As we can see from Tables 1 and 2, the results on the relative entropy show that our proposed method achieves significantly better results than the method of Fraj et al. [3] on the same data sets.

Table 3. Average relative purity

Going more into details, from Table 2 we can see that overall the TFIDF first and the LDA view second have the best results in term en entropy and are used as baseline for the relative entropy. We can see that for many data set our proposed method not only is close from the best entropy result, but that it achieves better results on average than the 3 original lda, skipgram and tfidf views, and always better results than the method from Fraj et al.

Since each view may hold its own truth, it is only logical that we rarely achieve fusion results that are better than all original view. This is a common problem in multi-view clustering [30] and should be considered as normal. Regardless, it is worth mentioning that our proposed method still achieves the best results in the case of the BBCSport data set with 15 clusters in terms of relative entropy.

Table 4. Relative purity

From Tables 3 and 4, we can see that the results in term of purity are the same than the one we had with entropy, thus enabling us to affirm that our proposed method proved superior than the one of Fraj et al. on all data sets regardless of the number of clusters.

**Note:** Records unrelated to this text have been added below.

At the DFT-HSE06 level, CdIr2Sn2 (P-3m1) ((0001) biaxial strain, ε = +3%) shows a lowest q = 0 optical phonon frequency ν_opt (minus sign if imaginary) of 66.25 cm^-1.

According to DFT-r2SCAN, NNi6Zn2 (Fm-3m) has a total EPC strength λ of 0.300 and an electronic mean free path at T = 300 K of 5.896 nm.

According to DFT-r2SCAN, AlGaInP4Y (Pm) has a static k value of 12.0.

According to DFT-HSE06, HgInPSe (R3m) has a cell volume per atom of 27.3 Å³ per atom.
DFT results

Compound & Space group & System & Functional & Remark & Result \\
\hline
CuLaRhZn (11$\bar{2}$0) & #160 & 4.3 Å thin film & HSE06 & doubtful: it includes the strain energy of another functional's geometry & surface energy 1.13 J/m2 \\
ordered GeTe$_{0.5}$Se$_{0.5}$ & #10 & - & LDA & doubtful: it includes the strain energy of another functional's geometry & energy of mixing from GeTe and GeSe in the R-3m structure 7.339 meV/atom \\
AlRuZr & #189 & - & PET-OMat-S (machine-learned potential) & - & lowest optical phonon at the zone centre (negative if imaginary) 113.9 cm⁻¹ \\
Sb8TeSe2 & C2/m & - & HSE06 & - & calculated band gap 0.00 eV \\
barium disilicide (BaSi$_{2}$) & #212 & V$_{\mathrm{Si}}^{0}$ center, Si-rich case, periodic cell with 24 atoms & PBEsol & - & formation energy 1.12 eV \\
AgCaLaTe$_{3}$ (110) & #11 & 7.7 Å thin film & HLE16 & - & ionization potential 5.63 eV \\
AgAl$_{3}$Ge$_{2}$La$_{3}$ & #157 & Ge$_{\mathrm{i}}^{0}$ center, 27-atom supercell, referenced to the pure elements & N12 & doubtful: it includes the strain energy of another functional's geometry & formation energy 0.40 eV \\
CN$_{6}$NbW$_{6}$ & #156 & - & PET-OMat-S (machine-learned potential) & - & shear modulus (Hill average) 150.4 GPa; Young's modulus (Hill average) 395.4 GPa; elastic constant C11 611.7 GPa; elastic constant C12 205.6 GPa; elastic constant C13 239.4 GPa; elastic constant C33 600.6 GPa \\
Cs$_{2}$Te$_{3}$ & #71 & V$_{\mathrm{Te}}^{0}$ center (4-fold site), simulation box of 35 atoms & PBEsol & doubtful: the moment doesn't fit the electron count, so bands are partly filled on this k-mesh & net spin moment of the cell 0.753 μB; largest spin moment on one atom 0.070 μB \\
IrSiTa & #62 & V$_{\mathrm{Ta}}^{0}$ center, 24-atom supercell, referenced to the pure elements & r2SCAN+D3(BJ)-ATM & doubtful: it includes the strain energy of another functional's geometry & formation energy 3.17 eV \\
Pt$_{3}$Ru$_{2}$ (10$\bar{1}$1) & #166 & 7.0 Å thin film & r²SCAN & - & calculated band gap 0.00 eV \\
Cr6PdRh & Pm-3 & - & revTPSS & - & calculated band gap 0.00 eV \\
Ba$_{4}$O$_{9}$Ta$_{2}$ & #176 & Br$_{\mathrm{O}}$ center (4-fold site), 1 in every 18 substituted & vdW-DF2 & - & net spin moment of the cell 1 μB \\
Ag$_{5}$Cu$_{3}$ (100) & #107 & 9.9 Å thin film & WC & doubtful: it includes the strain energy of another functional's geometry & surface energy 1.39 J/m2 \\
La2Ni4AuSb3 & P-4m2 & Ag substituting for Au, 1 in 4 & PET-OMAD-S (machine-learned potential) & - & substitution energy 0.44 eV \\
Al$_{4}$CoCuRu$_{2}$ & - & (110)-oriented film, ~8 Å thick, outermost Al replaced by Ni & PBEsol & - & mean distance to the nearest neighbour 2.426 Å; height between the outermost atoms 6.205 Å; distance from a replaced site to the nearest atom of the rest of the film 2.359 Å \\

α-tungsten diphosphide, -1.5% uniaxial strain along [100]
functional: PBEsol
lowest ω<sub>opt</sub>(Γ) (< 0 if imaginary): 139.4 cm^-1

Computed values

Formula, Space group, System, Functional, Remark, Result, experimental value
AlSb (aluminum antimonide), -, +0.5% biaxial strain in the (001) plane, PBEsol, -, volume 29.3 Å³/atom, unstrained AlSb (F-43m): volume 28.86 Å³/atom (diffraction)
NbC (niobium monocarbide), "P-6m2, hexagonal", on the lattice of NbN, PET-OMAD-S (machine-learned potential), -, VRH shear modulus G 132.7 GPa; Hill-averaged Young's modulus 351.9 GPa; c11 518.1 GPa; c12 223.5 GPa; c13 215.2 GPa; c33 705.8 GPa, "unstrained NbC (Fm-3m): Young's modulus 580 GPa; unstrained NbC (cubic, Fm-3m): shear modulus 200 GPa (293 K)"
rocksalt sodium bromide, -, -0.5% biaxial strain in the (110) plane, GW (G0W0@PBE), -, calculated band gap 6.62 eV, "unstrained NaBr (NaCl structure, Fm-3m): band gap 7.5 eV (approximate value)"
beta-magnesium silicide, -, -1.5% uniaxial strain along [110], PBEsol, doubtful: the gap is so narrow that the bands may be crossed or inverted, calculated smallest valence-to-conduction band gap at the same k-point 1.837 eV, unstrained Mg2Si (Fm-3m): smallest direct gap 2.17 eV
2H-SiC, P63mc, -0.75% biaxial strain in the (10-10) plane, HSE06@PBE, -, calculated smallest valence-to-conduction band gap at the same k-point 5.037 eV, "unstrained SiC (cubic, F-43m): smallest direct gap 6.0 eV (300 K)"
hexagonal tantalum diboride, -, at 2 GPa, r2SCAN, -, bulk resistivity at room temperature 11.0 micro-ohm cm, "TaB2 (P6/mmm) at ambient pressure: resistivity 14 μΩ cm (295 K, handbook value)"
CsBi, "P4/mmm, tetragonal", -, r2SCAN, -, "near-Fermi-level density of states (DOS, window half-width ≈ 0.2 eV) 0.400 states/eV per atom; mean Fermi velocity ⟨v_F⟩ 9.452 10⁵ m/s; VRH shear modulus G 18.73 GPa; Hill-averaged Young's modulus 43.90 GPa; c11 49.35 GPa; c12 0.57 GPa", -
GaAs (gallium(III) arsenide), -, -3% biaxial strain in the (001) plane, PBEsol on HSE06 bands with spin–orbit coupling, -, directionally averaged electron mobility at room temperature 7340 cm²/(V s); average electron mobility in the strained plane at room temperature 7531 cm²/(V s); mobility of electrons along the normal to the strained plane at room temperature 6959 cm²/(V s); isotropically averaged hole mobility (T = 300 K) 1077 cm²/(V s); average μ_h in the strain plane at room temperature 1266 cm²/(V s); hole mobility μ_⊥ at room temperature (perpendicular to the strain plane) 699.5 cm²/(V s), "unstrained GaAs (F-43m): hole mobility 400 cm²/(V s) (bulk); unstrained GaAs (ZnS type, F-43m): electron mobility 8500 cm²/(V s)"
MoRu3, "P-6m2, hexagonal", -, LDA, -, calculated band gap 0.00 eV, -
HfNiGe, "F-43m, cubic", -, vdW-DF-cx, without LO-TO splitting, highest-frequency Γ mode without LO–TO splitting 240 cm^-1, -
LiScS2, "R-3m, rhombohedral", -, PBEsol, -, VRH shear modulus G 39.97 GPa; Hill-averaged Young's modulus 97.99 GPa; c11 138.1 GPa; c12 34.31 GPa; c13 27.47 GPa, -
GaAlSb2, "P-4m2, tetragonal", "+2.4% biaxial strain in the (001) plane, other dimensions held", r2SCAN, -, mean nearest-neighbour distance 2.709 Å; shortest Ga–neighbor distance in the first coordination shell 2.708 Å; maximum first-shell Ga–neighbour separation r_max 2.708 Å, -
GaAlN2, R3m, -0.5% uniaxial strain along [1-100], PET-OMAD-S+D3(BJ) (machine-learned potential), -, "energy relative to the unstrained structure 0.245 meV/atom; uniaxial stress (+ tensile, − compressive) -1.443 GPa", -
Hf2MoTiN4, I4/mmm, -, PBEsol, -, E_form -1.48 eV/atom, -
NaSnN, "P6_3mc, hexagonal", -, PET-OMAD-S (machine-learned potential), -, c44 22.20 GPa; Poisson's ratio (Hill) 0.210; polycrystalline P-wave velocity 4.720 km/s; aggregate shear-wave velocity V_S 2.860 km/s; Debye temperature derived from elastic moduli 363.4 K, -
Zn3STe2, "I-4m2, tetragonal", -, PET-OMAD-S (machine-learned potential), -, c44 34.42 GPa; Poisson's ratio (Hill) 0.292; polycrystalline P-wave velocity 4.116 km/s; aggregate shear-wave velocity V_S 2.231 km/s; Debye temperature derived from elastic moduli 253.9 K, -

First-principles data

Q: What does r2SCAN, from the optical spectrum give for Mg4Zr12C3N13 [R-3m]?
A: The plasma frequency of the conduction electrons is 4.81 eV.

Q: What does r2SCAN, from the optical spectrum give for Y$_{5}$As$_{3}$ [P6$_{3}$/mcm, no. 193]?
A: The plasma frequency of the conduction electrons is 2.58 eV.

Q: What does r2SCAN, from the optical spectrum give for AlTi$_{7}$N$_{8}$ [P4/mmm, no. 123]?
A: The plasma frequency of the conduction electrons is 6.12 eV.

Q: What does r2SCAN, from the optical spectrum give for SrPr3Te4 [Pm-3m]?
A: The plasma frequency of the conduction electrons is 4.76 eV.

Task: estimate the r2SCAN, from the optical spectrum result for Tb$_{8}$P$_{2}$S$_{7}$ [P$\bar{3}$1m, no. 162].
Answer: plasma frequency of the conduction electrons 3.79 eV

Q: What does r2SCAN, from the optical spectrum give for Cs$_{6}$O [Fd$\bar{3}$m, no. 227] (wavelength: 633, thickness: 10)?
A: The plasma frequency of the conduction electrons is 1.47 eV.

Q: What does r2SCAN, from the optical spectrum give for MgAlTi6N8 [Fm-3m]?
A: The plasma frequency of the conduction electrons is 5.69 eV.

Task: estimate the r2SCAN, from the optical spectrum result for Pd2Al2GeSi [Pnma].
Answer: plasma frequency of the conduction electrons 5.68 eV

Task: estimate the r2SCAN, from the optical spectrum result for 3R-tantalum(IV) sulfide [R3m, no. 160].
Answer: plasma frequency of the conduction electrons 2.99 eV
In the lab, TaS2 (P63/mmc) shows a plasma energy of 2.98 eV (single crystal, in the basal plane, in-plane reflectivity).

Q: What does r2SCAN, from the optical spectrum give for LiMg$_{2}$SbP [Cm, no. 8]?
A: The plasma frequency of the conduction electrons is 3.75 eV.

Q: What does r2SCAN, from the optical spectrum give for Zr2CN [I41/amd]?
A: The plasma frequency of the conduction electrons is 5.91 eV.

Task: estimate the r2SCAN, from the optical spectrum result for C11b tungsten silicide.
Answer: plasma frequency of the conduction electrons 2.72 eV
As measured, it has a plasma energy of 1.7 eV (in the basal plane, optical).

Like for entropy, we can see that we rarely achieve the best results among views, but that we still do better than the average of the 3 original views, and from Table 3 we can see that our algorithm remains very competitive even when compare to the best view.

The best performances of our proposed algorithm for relative purity are for the BBCSport data set with 15 clusters, Reuters-R8 with 15 clusters and WebbKB with 10 clusters. For all 3 cases, we not only get better results than other methods in the literature, but we also do better than the best views in term of relative purity.

5 Conclusion and Future Works

We have presented a new clustering fusion method applied to the case of multi-view text corpus clustering. Our method was applied to 4 data sets that are very common in the literature (20Newsgroup, Reutors-R8, WebKB and BBCSport) and has proved to be competitive with state of the art methods. Unlike previously proposed methods, our algorithm relies on the notion of Kolmogorov complexity and information compression thus giving it a solid theoretical background on how to best fusion the clustering partitions.

In our future works, we plan on coupling our proposed method with existing collaborative method so that we could have a collaborative step first, and a merging step then. We hope that doing so may help to detect incompatible or noisy views, but could also ease the merging process by creating closer partition with collaborative clustering before hand. Other possible extensions of this work include applications on merging multi-view clustering partitions in fields other than text mining and natural language processing.